The O(N or whatever) complexities given in the standard library descriptions
concern observable behavior of the algorithms, e.g. the number of invocations
of the copy constructor or the number of invocations of a comparison.

You can observe by simply counting the number of calls in your container
element type T.

My point is that the reasoning as to why the standard focuses on these things seems to be that they have an impact on performance in some way.

If they don't, it's hard to make a case for relevance. Why would you care about the number of calls, if the number of calls has no discernable impact on runtime behaviour? Or is there some other overarching reason to record about the number of calls?

From my point of view, if the relevance is performance-related then their relevance is greatly diminished compared to other factors. It seems to be a gap in vision to not see that the relevance of these things is as hardware-dependent as almost anything else. The greater the gap between memory and processor speeds becomes, the less relevance time complexity has on performance.

If you believe the C++ abstract machine description is no longer fit for its purpose,
you're very welcome to propose an update to EWG/CWG. Note that the entire
state-of-the-art of compiler optimizations critically depends on the as-if
rule formulated in [intro.abstract], so please tread carefully.
(Allowing to specify something like P1315 secure_clear is in the same realm.)

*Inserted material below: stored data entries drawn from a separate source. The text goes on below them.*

First-principles data

Q: What does PET-OMat-S (machine-learned potential) give for KBaAgVSe4 (I-4, #82) (remark: without LO-TO splitting)?
A: The top optical phonon is 312 cm-1.

Task: estimate the DFT-PBEsol result for SnTiSi2O7 (C2, #5) (in the SnZrSi2O7 lattice) (remark: without LO-TO splitting).
Answer: top optical phonon 927 cm-1

Task: estimate the DFT-r2SCAN result for CaMg5Bi4 (P-3m1) (remark: without LO-TO splitting).
Answer: top optical phonon 240 cm-1

Q: What does DFT-HSE06 give for CaPbScIn (F-43m, #216) (remark: without LO-TO splitting)?
A: The top optical phonon is 176 cm-1.

Q: What does PET-OMat-S+D3(BJ) (machine-learned potential) give for magnesium germanium diarsenide (I-42d, #122) (3 GPa) (remark: without LO-TO splitting)?
A: The top optical phonon is 319 cm-1.

Q: What does PET-MAD-S 1.6+D3(BJ) (machine-learned potential) give for ScInS2 (R-3m) (remark: without LO-TO splitting)?
A: The top optical phonon is 312 cm-1.

Task: estimate the DFT (LDA) result for ScInS3 (P21/m, #11) (remark: without LO-TO splitting).
Answer: top optical phonon 389 cm-1

Task: estimate the DFT-r2SCAN result for ordered AlP0.75As0.25 (P-4m2, #115) (+1.6% uniaxial deformation along [100]) (remark: without LO-TO splitting).
Answer: top optical phonon 463 cm-1

Q: What does DFT-HSE06 give for SrPbCdO2ICl (Cm, #8) (remark: without LO-TO splitting)?
A: The top optical phonon is 510 cm-1.

Q: What does PET-OMat-S (machine-learned potential) give for Ti6Nb2VZn3 (Cmmm) (+2.4% biaxial strain in the (001) plane) (remark: without LO-TO splitting)?
A: The top optical phonon is 235 cm-1.

Task: estimate the PET-MAD-S 1.6 (machine-learned potential) result for Au2Mg3 (R-3m, #166) (remark: without LO-TO splitting).
Answer: top optical phonon 266 cm-1

Q: What does DFT-r2SCAN give for strontium metasilicate (Pm-3m, #221) (-1.6% uniaxial deformation along [110]) (remark: without LO-TO splitting)?
A: The top optical phonon is 668 cm-1.

Q: What does DFT-r2SCAN give for BaTaBiO6 (P312, #149) (remark: without LO-TO splitting)?
A: The top optical phonon is 709 cm-1.

Task: estimate the DFT-r2SCAN result for SrCaS4 (P2/c) (remark: without LO-TO splitting).
Answer: top optical phonon 465 cm-1

Q: What does DFT-HSE06 give for pyrite-type zinc dioxide (remark: without LO-TO splitting)?
A: The top optical phonon is 972 cm-1.

Q: What does DFT (LDA) give for GaBrI2 (C2/m, #12) (4.5 GPa) (remark: without LO-TO splitting)?
A: The top optical phonon is 297 cm-1.

Task: estimate the DFT-PBEsol result for MgPbSn4Se6 (P2/m, #10) (applied [001]–[010] shear of +3.6%) (remark: without LO-TO splitting).
Answer: top optical phonon 209 cm-1

Task: estimate the DFT-r2SCAN result for KBaBi (F-43m, #216) (remark: without LO-TO splitting).
Answer: top optical phonon 111 cm-1

Task: estimate the PET-OMat-S (machine-learned potential) result for Nb2Cr3Mo (R-3m, #166) (remark: without LO-TO splitting).
Answer: top optical phonon 377 cm-1

Task: estimate the DFT-PBEsol result for NaLi2SeCl (I4mm, #107) (remark: without LO-TO splitting).
Answer: top optical phonon 413 cm-1

Task: estimate the DFT-r2SCAN result for Rh3Ir (Pm-3m, #221) (-3% uniaxial deformation along [001]) (remark: without LO-TO splitting).
Answer: top optical phonon 241 cm-1

Q: What does DFT-r2SCAN give for LiIn2BiI6 (R3) (remark: without LO-TO splitting)?
A: The top optical phonon is 165 cm-1.

Q: What does AM05 give for MgHfPd2 (Fm-3m, #225) (ε_biax = +3% in the (111) plane) (remark: without LO-TO splitting)?
A: The top optical phonon is 286 cm-1.

Q: What does Stillinger-Weber (force field) give for CdHg5S4Te2 (P3m1, #156) (+1% uniaxial deformation along [11-20]) (remark: without LO-TO splitting)?
A: The top optical phonon is 355 cm-1.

My point is not-so-much that it's not useful, just that the necessary gap between it and realworld machines means that not everything which is pertinent to allowing a given construct to exist, in a given way, is going to be expressible within the language of the abstract machine. If cache locality were to be part of the language of the abstract - that would also be a mistake. Because it's a realworld constraint which may change in 30 years. See my point above about time complexity. That *was* very relevant to performance, once.

But that means I can't justify or express everything within the scope of that language.

All I'm saying is that the "technical specification" doesn't say that
std::colony's iterators have relational operators, so independent
implementations won't provide them, so portable user programs can't use
them. If that's not your desired end-state, the "technical specification"
needs to say something about relational operators, and probably specify
their semantics (because you can't use the RandomAccessIterator
specification framework, obviously).

Okay cool, will do.

Thanks again,

Matt